The Viper always had a driver-focused, simplistic yet inviting interior.

The exhaust system was also reworked, getting rid of the crossover exhausts from the last generation models which heated up the interior quite a lot, since they were going right under the seats. This was done to improve the exhaust note as the first generation was criticised for its lack of a brutal exhaust tone. This new generation not only gave it the right tones with a whole new exhaust system, but it also got rid of the crossover exhausts, reducing heat in the cockpit.
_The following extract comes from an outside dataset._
3.014, -6.73], [3.25, 5.622, -6.726], [0.98, 4.322, -6.726], [0.758, 7.325, -6.722], [0.755, 1.31, -6.725], [3.477, 8.637, -6.718], [0.001, 2.881, -5.904], [2.495, 7.194, -5.904], [4.985, 0.001, -5.303], [2.49, 4.317, -5.304], [1.739, 8.503, -4.485], [4.226, 1.572, -4.486], [1.511, 2.877, -4.482], [4.229, 4.188, -4.486], [1.735, 5.888, -4.486], [4.004, 7.192, -4.484], [2.492, 1.439, -3.657], [0.0, 5.755, -3.657], [0.0, 2.878, -3.064], [2.492, 7.194, -3.064], [0.757, 4.445, -2.24], [3.249, 2.75, -2.24], [0.979, 1.439, -2.24], [3.249, 0.128, -2.24], [0.757, 7.066, -2.24], [3.471, 5.755, -2.24], [2.492, 4.316, -1.417], [0.0, 0.0, -1.417], [2.492, 1.439, -0.823], [0.0, 5.755, -0.823], [4.228, 1.311, 0.0], [1.736, 3.006, 0.0], [4.005, 4.316, 0.0], [1.736, 5.627, 0.0], [4.228, 7.322, 0.0], [1.513, 8.633, 0.0], [0.0, 2.878, 0.823], [2.492, 7.194, 0.823], [2.492, 4.316, 1.417], [4.984, 8.633, 1.417], [3.249, 5.884, 2.24], [0.757, 4.188, 2.24], [3.471, 2.878, 2.24], [0.757, 1.567, 2.24], [3.249, 8.505, 2.24], [0.979, 7.194, 2.24], [0.0, 5.755, 3.064], [2.492, 1.439, 3.064], [0.0, 2.878, 3.657], [2.492, 7.194, 3.657], [1.736, 2.746, 4.482], [4.231, 4.448, 4.481], [1.511, 5.759, 4.487], [4.229, 7.067, 4.487], [1.738, 0.13, 4.485], [4.002, 1.441, 4.487], [2.494, 4.316, 5.3], [4.985, 8.636, 5.304], [-0.0, 5.761, 5.902], [2.491, 1.438, 5.902], [3.246, 3.006, 6.719], [0.99, 4.326, 6.722], [0.753, 1.31, 6.731], [3.248, 5.639, 6.723], [0.752, 7.332, 6.736], [3.47, 8.636, 6.744], [4.983, 2.889, 7.536], [2.489, 7.196, 7.548], [2.493, 4.32, 8.139], [0.009, 0.015, 8.146], [4.233, 4.204, 8.934], [1.51, 2.872, 8.955], [4.227, 1.579, 8.969], [1.747, 5.898, 8.968], [4.041, 7.199, 8.99], [1.736, 8.531, 9.012], [0.017, 5.741, 9.824], [2.494, 1.47, 9.855], [4.976, 2.873, 10.346], [2.544, 7.225, 10.363], [3.231, 2.815, 11.15], [0.724, 4.43, 11.146], [3.487, 5.79, 11.201], [3.301, 0.174, 11.197], [0.966, 1.501, 11.305], [0.887, 7.034, 11.303], [2.439, 4.376, 11.917], [0.086, 8.583, 11.876], [2.864, 1.572, 13.081], [4.972, 5.615, 13.062], [4.138, 7.818, 13.436], [4.189, 3.46, 13.5], [2.572, 4.452, 14.422], [0.657, 0.205, 14.531], [2.814, 7.267, 15.164], [0.285, 2.956, 15.281], [2.772, 1.513, 16.251], [0.298, 5.799, 16.249], [2.761, 4.382, 17.264], [0.294, 8.681, 17.214], [0.261, 2.913, 18.217], [2.792, 7.227, 18.141], [0.268, 5.814, 19.134], [2.768, 1.472, 19.123], [2.756, 4.374, 20.12], [0.277, 8.654, 20.082], [2.762, 7.257, 21.007], [0.27, 2.946, 21.018]]}}, {"contact_face": "(111)", "contact_strains_percent": [3.2, 3.2], "area_angstrom2": 43.0, "formula": "Ga38O61Rh11Y15", "electron_barrier_eV": -0.05, "hole_barrier_eV": 4.68, "interface_energy_J_per_m2": -1.88, "rough_electron_barriers_at_the_semiconductors_upper_and_lower_faces_from_the_field_in_its_middle_eV": [-0.13, 0.03], "k_mesh": [6, 4, 1], "largest_force_eV_per_angstrom": 0.055, "relaxation_settled": true, "thickest_mixed_layer_angstrom": 0.9, "contact_atoms": 26, "contact_atoms_over_3.6_angstrom_from_the_semiconductors": 15, "structure_from_the_learned_potential": {"lattice_angstrom": [[4.984, 0.0, 0.0], [0.0, 8.633, 0.0], [-1.903, -3.598, 35.245]], "species": ["Rh", "Rh", "Y", "Y", "Rh", "Rh", "O", "Y", "Y", "Y", "Ga", "Ga", "O", "O", "O", "O", "O", "O", "Ga", "Ga", "Ga", "Ga", "O", "O", "O", "O", "O", "O", "Ga", "Ga", "Ga", "Ga", "O", "O", "O", "O", "O", "O", "Ga", "Ga", "Ga", "Ga", "O", "O", "O", "O", "O", "O", "Ga", "Ga", "Ga", "Ga", "O", "O", "O", "O", "O", "O", "Ga", "Ga", "Ga", "Ga", "O", "O", "O", "O", "O", "O", "Ga", "Ga", "Ga", "Ga", "O", "O", "O", "O", "O", "O", "Ga", "Ga", "Ga", "Ga", "O", "O", "O", "O", "O", "O", "Ga", "Ga", "Ga", "Ga", "O", "O", "O", "O", "O", "O", "Ga", "Ga", "Ga", "Ga", "O", "O", "O", "O", "O", "Y", "Y", "O", "Rh", "Y", "Y", "Rh", "Rh", "Y", "Y", "Rh", "Rh", "Y", "Y", "Rh", "Rh", "Y", "Y"], "cartesian_positions_angstrom": [[2.224, 3.543, -14.442], [4.772, 7.838, -14.484], [4.697, 5.107, -13.752], [2.319, 0.329, -13.493], [2.201, 6.166, -12.405], [0.11, 2.935, -12.277], [2.699, 0.962, -11.509], [2.52, 3.158, -11.425], [4.833, 0.495, -11.044], [4.907, 5.734, -10.662], [2.305, 7.294, -10.073], [0.034, 2.987, -9.683], [4.132, 7.462, -9.486], [1.507, 0.158, -9.159], [1.821, 2.952, -9.078], [4.103, 1.478, -9.029], [4.154, 4.538, -8.944], [1.436, 5.824, -8.925], [2.474, 4.416, -8.044], [4.948, 0.012, -8.052], [2.467, 1.479, -7.827], [0.048, 5.722, -7.472], [3.403, 0.025, -6.86], [3.241, 3.016, -6.778], [0.788, 1.334, -6.789], [3.269, 5.714, -6.78], [0.713, 7.339, -6.747], [0.983, 4.302, -6.701], [-0.03, 2.839, -5.915], [2.498, 7.246, -5.909], [4.996, 0.009, -5.279], [2.48, 4.287, -5.253], [1.748, 8.508, -4.518], [4.215, 1.561, -4.523], [1.495, 2.857, -4.49], [4.227, 4.191, -4.512], [1.731, 5.891, -4.524], [4.006, 7.205, -4.516], [2.492, 1.439, -3.657], [0.0, 5.755, -3.657], [0.0, 2.878, -3.064], [2.492, 7.194, -3.064], [0.757, 4.445, -2.24], [3.249, 2.75, -2.24], [0.979, 1.439, -2.24], [3.249, 0.128, -2.24], [0.757, 7.066, -2.24], [3.471, 5.755, -2.24], [2.492, 4.316, -1.417], [0.0, 0.0, -1.417], [2.492, 1.439, -0.823], [0.0, 5.755, -0.823], [4.228, 1.311, 0.0], [1.736, 3.006, 0.0], [4.005, 4.316, 0.0], [1.736, 5.627, 0.0], [4.228, 7.322, 0.0], [1.513, 8.633, 0.0], [0.0, 2.878, 0.823], [2.492, 7.194, 0.823], [2.492, 4.316, 1.417], [4.984, 8.633, 1.417], [3.249, 5.884, 2.24], [0.757, 4.188, 2.24], [3.471, 2.878, 2.24], [0.757, 1.567, 2.24], [3.249, 8.505, 2.24], [0.979, 7.194, 2.24], [0.0, 5.755, 3.064], [2.492, 1.439, 3.064], [0.0, 2.878, 3.657], [2.492, 7.194, 3.657], [1.732, 2.741, 4.558], [4.206, 4.425, 4.548], [1.499, 5.782, 4.502], [4.205, 7.065, 4.54], [1.761, 0.121, 4.518], [4.028, 1.438, 4.562], [2.457, 4.348, 5.295], [5.017, 8.609, 5.315], [-0.046, 5.784, 5.896], [2.53, 1.394, 5.89], [0.98, 4.373, 6.679], [0.775, 1.223, 6.743], [0.707, 7.306, 6.785], [3.251, 5.598, 6.842], [3.265, 2.937, 6.902], [3.423, 8.609, 6.874], [0.088, 2.852, 7.25], [2.406, 7.143, 7.659], [4.89, 8.521, 8.209], [2.469, 4.4, 8.225], [1.308, 2.939, 8.742], [1.66, 8.493, 9.021], [1.61, 5.886, 9.052], [3.944, 7.15, 9.183], [3.788, 4.136, 9.574], [4.218, 1.376, 9.315], [2.397, 1.501, 9.406], [-0.053, 5.805, 10.292], [0.085, 2.897, 10.348], [2.486, 7.216, 10.506], [1.596, 1.91, 11.003], [0.66, 4.401, 11.324], [0.832, 7.096, 11.328], [3.378, 5.974, 11.631], [3.03, 8.471, 11.953], [2.684, 3.974, 11.885], [0.234, 0.356, 12.053], [4.213, 2.388, 12.127], [2.609, 1.469, 13.483], [2.819, 7.07, 13.664], [0.208, 2.89, 14.134], [0.349, 8.604, 14.989], [2.733, 4.223, 15.008], [2.802, 1.279, 16.036], [0.345, 5.768, 15.909], [0.303, 2.824, 16.952], [2.854, 7.059, 16.854], [0.335, 8.487, 17.918], [2.832, 4.282, 17.834], [2.806, 1.308, 18.812], [0.365, 5.683, 18.821], [2.86, 7.068, 19.903], [0.326, 2.788, 19.684]]}, "structure_relaxed_in_r2scan": {"lattice_angstrom": [[4.984, 0.0, 0.0], [0.0, 8.633, 0.0], [-1.866, -3.765, 35.283]], "species": ["Rh", "Rh", "Y", "Y", "Rh", "Rh", "O", "Y", "Y", "Y", "Ga", "Ga", "O", "O", "O", "O", "O", "O", "Ga", "Ga", "Ga", "Ga", "O", "O", "O", "O", "O", "O", "Ga", "Ga", "Ga", "Ga", "O", "O", "O", "O", "O", "O", "Ga", "Ga", "Ga", "Ga", "O", "O", "O", "O", "O", "O", "Ga", "Ga", "Ga", "Ga", "O", "O", "O", "O", "O", "O", "Ga", "Ga", "Ga", "Ga", "O", "O", "O", "O", "O", "O", "Ga", "Ga", "Ga", "Ga", "O", "O", "O", "O", "O", "O", "Ga", "Ga", "Ga", "Ga", "O", "O", "O", "O", "O", "O", "Ga", "Ga", "Ga", "Ga", "O", "O", "O", "O", "O", "O", "Ga", "Ga", "Ga", "Ga", "O", "O", "O", "O", "O", "Y", "Y", "O", "Rh", "Y", "Y", "Rh", "Rh", "Y", "Y", "Rh", "Rh", "Y", "Y", "Rh", "Rh", "Y", "Y"], "cartesian_positions_angstrom": [[2.202, 3.657, -14.426], [4.76, 7.963, -14.505], [4.659, 5.253, -13.748], [2.293, 0.428, -13.518], [2.162, 6.191, -12.303], [0.084, 3.032, -12.199], [2.698, 0.988, -11.506], [2.511, 3.203, -11.465], [4.778, 0.466, -11.115], [4.931, 5.729, -10.639], [2.323, 7.3, -10.034], [0.031, 2.971, -9.673], [4.162, 7.464, -9.434], [1.559, 0.151, -9.074], [1.821, 2.944, -9.039], [4.121, 1.474, -8.976], [4.183, 4.531, -8.873], [1.448, 5.82, -8.849], [2.484, 4.408, -8.037], [4.96, 0.005, -8.053], [2.476, 1.466, -7.849], [0.052, 5.704, -7.459], [3.429, 0.024, -6.802], [3.238, 3.008, -6.732], [0.8, 1.32, -6.741], [3.276, 5.694, -6.715], [0.71, 7.325, -6.702], [0.989, 4.298, -6.646], [-0.025, 2.83, -5.919], [2.495, 7.244, -5.909], [4.989, 0.009, -5.294], [2.486, 4.286, -5.258], [1.739, 8.503, -4.485], [4.224, 1.56, -4.488], [1.501, 2.863, -4.454], [4.222, 4.186, -4.472], [1.736, 5.886, -4.484], [4.005, 7.211, -4.478], [2.492, 1.439, -3.657], [0.0, 5.755, -3.657], [0.0, 2.878, -3.064], [2.492, 7.194, -3.064], [0.757, 4.445, -2.24], [3.249, 2.75, -2.24], [0.979, 1.439, -2.24], [3.249, 0.128, -2.24], [0.757, 7.066, -2.24], [3.471, 5.755, -2.24], [2.492, 4.316, -1.417], [0.0, 0.0, -1.417], [2.492, 1.439, -0.823], [0.0, 5.755, -0.823], [4.228, 1.311, 0.0], [1.736, 3.006, 0.0], [4.005, 4.316, 0.0], [1.736, 5.627, 0.0], [4.228, 7.322, 0.0], [1.513, 8.633, 0.0], [0.0, 2.878, 0.823], [2.492, 7.194, 0.823], [2.492, 4.316, 1.417], [4.984, 8.633, 1.417], [3.249, 5.884, 2.24], [0.757, 4.188, 2.24], [3.471, 2.878, 2.24], [0.757, 1.567, 2.24], [3.249, 8.505, 2.24], [0.979, 7.194, 2.24], [0.0, 5.755, 3.064], [2.492, 1.439, 3.064], [0.0, 2.878, 3.657], [2.492, 7.194, 3.657], [1.732, 2.751, 4.487], [4.213, 4.451, 4.473], [1.509, 5.77, 4.47], [4.221, 7.082, 4.493], [1.736, 0.133, 4.493], [4.0, 1.437, 4.486], [2.48, 4.329, 5.302], [4.982, 8.648, 5.324], [-0.018, 5.791, 5.889], [2.479, 1.435, 5.898], [0.971, 4.367, 6.663], [0.72, 1.32, 6.729], [0.732, 7.342, 6.73], [3.25, 5.637, 6.737], [3.263, 2.992, 6.725], [3.44, 8.641, 6.791], [0.017, 2.955, 7.473], [2.452, 7.172, 7.624], [4.944, 8.569, 8.158], [2.508, 4.405, 8.16], [1.494, 2.913, 8.758], [1.708, 8.51, 8.943], [1.695, 5.898, 8.956], [3.976, 7.192, 9.076], [4.156, 4.113, 9.071], [4.274, 1.447, 9.221], [2.458, 1.462, 9.462], [0.007, 5.783, 10.144], [0.157, 2.892, 10.37], [2.54, 7.147, 10.49], [1.633, 1.848, 11.039], [0.79, 4.42, 11.158], [0.837, 7.112, 11.189], [3.43, 5.77, 11.377], [3.11, 8.335, 11.935], [2.636, 3.925, 12.096], [0.265, 0.311, 12.07], [4.247, 2.407, 12.065], [2.579, 1.371, 13.537], [2.888, 7.07, 13.766], [0.164, 2.761, 14.241], [0.36, 8.507, 15.008], [2.691, 4.141, 15.018], [2.789, 1.183, 16.102], [0.366, 5.712, 15.896], [0.298, 2.766, 17.006], [2.852, 7.004, 16.936], [0.333, 8.39, 17.979], [2.839, 4.251, 17.87], [2.809, 1.258, 18.864], [0.373, 5.608, 18.835], [2.871, 7.018, 19.982], [0.329, 2.715, 19.722]]}}], "notes_on_the_results": {"notes": ["in cells 1 and 2 one or more of the contact's atoms have at least four O neighbours, as in their oxide, which the mixed layer's thickness can miss; the barrier is that of this reacted interface", "in cell 2 the two interfaces together hold much more O than the semiconductor's formula gives, as the search could add and remove atoms; a real contact with less O to draw on could have another barrier", "at electron barriers under 0.27 eV the Fermi level is inside r²SCAN's own conduction band, whose electrons may hold the barrier up", "a negative interface energy may mean that the two crystals gain by reacting, or may come from where a free chemical potential was put in its range. The barrier is that of the arrangements found, and another search could give a different one", "the search could add or remove atoms at the chemical potentials given, as if from a reservoir, and the interface energy includes what that gained; had the two crystals been their only source, with pure elements left over, the same cells would give −0.29 J/m², or less if those elements reacted in turn"]}, "run_times": ["structure search with the learned potential PET-MAD, 2 runs (125 to 139 atoms): 782 to 786 s each on 16 vCPUs (AMD EPYC).", "r²SCAN relaxation in our DFT code, 2 runs (125 to 139 atoms): 328 to 330 s each on 16 vCPUs (Intel Xeon).", "r²SCAN single point in our DFT code (139 atoms): 750 s on 16 vCPUs (Intel Xeon).", "r²SCAN single point in our DFT code (125 atoms): 201 s on 16 vCPUs (Intel Xeon)."]}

The SRT-10 ZB II was the peak back then, and to demonstrate it, the ACR model returned and blasted the competition with a Nürburgring lap time of 7:22.1. However, it just wasn’t enough.
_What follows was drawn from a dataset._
powders, which tests only an order. Over 17 cases, the energy of an atom's whole removal from one flat face in r²SCAN+rVV10 put 28 of 38 like pairs (74%) in the measured order, where the mark was 75% and chance gives 50%. Those cases rest on seven slabs, and no other ligand or sort of surface was tested. With two or more ligands on the atom, one search alone can miss a far lower form. On matching slabs of Hf and Zr compounds, its summed uptakes agreed within about 0.2 eV for one ligand, but with more they differed by 0.6 to 1.5 eV in 10 of 38 pairs. With a deeper search on both, 10 of 64 pairs still differed by 0.5 to 3.0 eV."], "members": [{"member": "β-ZrF₄(-111)", "note": "[surface] + HI → [Zr with 1 I] + HF.", "r²SCAN+rVV10": 0.4, "HSE06-D3(BJ)": 0.26, "rev-vdW-DF2": 0.44, "RPBE": 0.52, "ωB97M-V": 0.47}, {"member": "β-ZrF₄(100)", "note": "[surface] + HI → [Zr with 1 I] + HF.", "r²SCAN+rVV10": 0.37, "HSE06-D3(BJ)": 0.22, "rev-vdW-DF2": 0.41, "RPBE": 0.59, "ωB97M-V": 0.43}], "agreement": {"margin": 0.03, "all methods but RPBE": {"on_each_member's_sign": {"agree": 2, "disagree": 0}, "on_each_pair's_order": {"agree": 0, "disagree": 0, "too_close_to_tell": 1}}, "all methods": {"on_each_member's_sign": {"agree": 2, "disagree": 0}, "on_each_pair's_order": {"agree": 0, "disagree": 1}}, "HSE06-D3(BJ) against r²SCAN+rVV10": {"on_each_member's_sign": {"agree": 2, "disagree": 0}, "on_each_pair's_order": {"agree": 0, "disagree": 0, "too_close_to_tell": 1}, "mean_difference": -0.145, "mean_absolute_difference_as_percent_of_the_mean_size": 37.7, "mean_absolute_difference_in_changes_between_members_as_percent_of_their_mean_size": 33.3}, "rev-vdW-DF2 against r²SCAN+rVV10": {"on_each_member's_sign": {"agree": 2, "disagree": 0}, "on_each_pair's_order": {"agree": 0, "disagree": 0, "too_close_to_tell": 1}, "mean_difference": 0.04, "mean_absolute_difference_as_percent_of_the_mean_size": 10.4, "mean_absolute_difference_in_changes_between_members_as_percent_of_their_mean_size": 0.0}, "ωB97M-V against r²SCAN+rVV10": {"on_each_member's_sign": {"agree": 2, "disagree": 0}, "on_each_pair's_order": {"agree": 0, "disagree": 0, "too_close_to_tell": 1}, "mean_difference": 0.065, "mean_absolute_difference_as_percent_of_the_mean_size": 16.9, "mean_absolute_difference_in_changes_between_members_as_percent_of_their_mean_size": 33.3}, "RPBE against r²SCAN+rVV10": {"on_each_member's_sign": {"agree": 2, "disagree": 0}, "on_each_pair's_order": {"agree": 0, "disagree": 0, "too_close_to_tell": 1}, "mean_difference": 0.17, "mean_absolute_difference_as_percent_of_the_mean_size": 44.2, "mean_absolute_difference_in_changes_between_members_as_percent_of_their_mean_size": 333.3}}}, {"quantity": "the energy for the atom to leave with its ligands, in eV", "methods_and_checks": ["A model of a step in thermal atomic layer etching. Materials and reagents are varied systematically, so this pair needn't be a known or workable etch. Each value is the energy of its equation's right side less the left, so a large positive one is a very unfavourable step. What isn't in square brackets is a gas. Each gas is the one written molecule, though some would condense or form dimers, as those of Al and Ga do strongly. Plane-wave PAW DFT, with no zero-point terms. Learned potentials proposed the structures, r²SCAN+rVV10 converged them, and any other method is a single point on those. RPBE has no dispersion term, so can put a state that dispersion binds, as it does a large adsorbed molecule, far too high. This sort missed our check against the temperatures at which chlorosilanes and TiCl₄ 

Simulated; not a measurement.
{"formula": "TaNbGe", "space_group": "Fmmm", "property": "Bader charges", "method": {"name": "r²SCAN, with Bader's analysis of the density", "program": "our DFT code", "known_error": "In our tests on over 100 crystals, our DFT code's and VASP's mean charges of an element differed by 0.01 e in the median, and by about 0.3 e at most, in perchlorates, where our DFT code's match a calculation with all the electrons."}, "notes": ["A Bader charge is not an oxidation state: in a salt it's usually smaller, and in an alloy it also counts how the atoms share the space.", "Our own script averages the atoms' charges, and gives any maximum of the density on a bond between two like atoms of a non-metal or metalloid to those atoms.", "Electrons between the atoms, as in an electride, count as an atom's unless the density has a maximum there.", "The values leave out spin–orbit coupling."], "caution": "The crystal's structure or ground state is in some doubt; see the notes after the results.", "values": {"mean_charges_e": {"Ta": 0.59, "Nb": 0.71, "Ge": -1.3}, "mean_basin_volumes_Å3": {"Ta": 17.2, "Nb": 16.1, "Ge": 17.4}}, "structure": {"cell": {"a": 5.277, "b": 8.75, "c": 8.776}, "sites": [["Ta", "8i", 0, 0, 0.16], ["Nb", "8h", 0, 0.3397, 0], ["Ge", "8f", 0.25, 0.25, 0.25]], "relaxed_in": "r²SCAN", "starting_structure": "a calculated one from the Alexandria database"}, "ground_state": {"method": "r²SCAN", "program": "our DFT code", "energy_above_hull_meV_per_atom": 90, "magnetic_order": "none"}, "notes_on_the_results": {"notes": ["The remaining notes are on the crystal's structure and ground state.", "The crystal lies 90 meV per atom above another structure of this formula, one built by analogy with a form of NbPtGe, in space group Pnma."]}, "run_times": {"this_property": ["Our DFT code, r²SCAN single point with Bader charges (6 atoms, 864 k-points): 51 s on 4 vCPUs (Intel Xeon)."]}}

Still the most extreme Viper: ACR-X.

To the Extreme: Viper SRT-10 ACR-X

As CEO Ralph Gilles stated that the production of ZB II Viper would cease in Summer 2010, the ACR was apparently not enough for the Dodge engineers. They knew damn well that they could do better and turn it even more extreme. This is why they introduced an even madder ACR, called the ACR-X in July 2010 as a final send off. They focused on extreme aero rather than pure speed on this non-legal beast, which made it one of the best track cars in the world, one that could rival Ferrari’s masterpiece FXX. The sheer commitment for the fastest lap time was achieved with a weight reduction that resulted in just 1447 kg (3190 lbs) of weight, which was only 90 kg more than a Golf GTI, and the 8.4L V10 could now produce 640 HP and 791 nm of power. A big splitter and a set of canards, coupled with the ACR spoiler gave it the perfect downforce for extreme track experience. The 6-speed manual was also even better, had a shorter gears for better acceleration, but this doesn’t mean they outright sacrificed top speed, as it could still reach 298 mph (185 mph). Piece de resistance? it could reach 60 mph in just 3.2 seconds, a time that not even the newer generation Viper ACR models could reach (they reach to 60 in 3.4 seconds). Only 25 were built, and all were sold out the moment it went out the production line.

There you have it folks, the car of the week was this glorious American masterpiece, the ZB I and ZB II Viper SRT-10. Let us not lament that Viper is no more, but smile because it happened and still exists, some are even on sale, so get your pockets deeper and get some!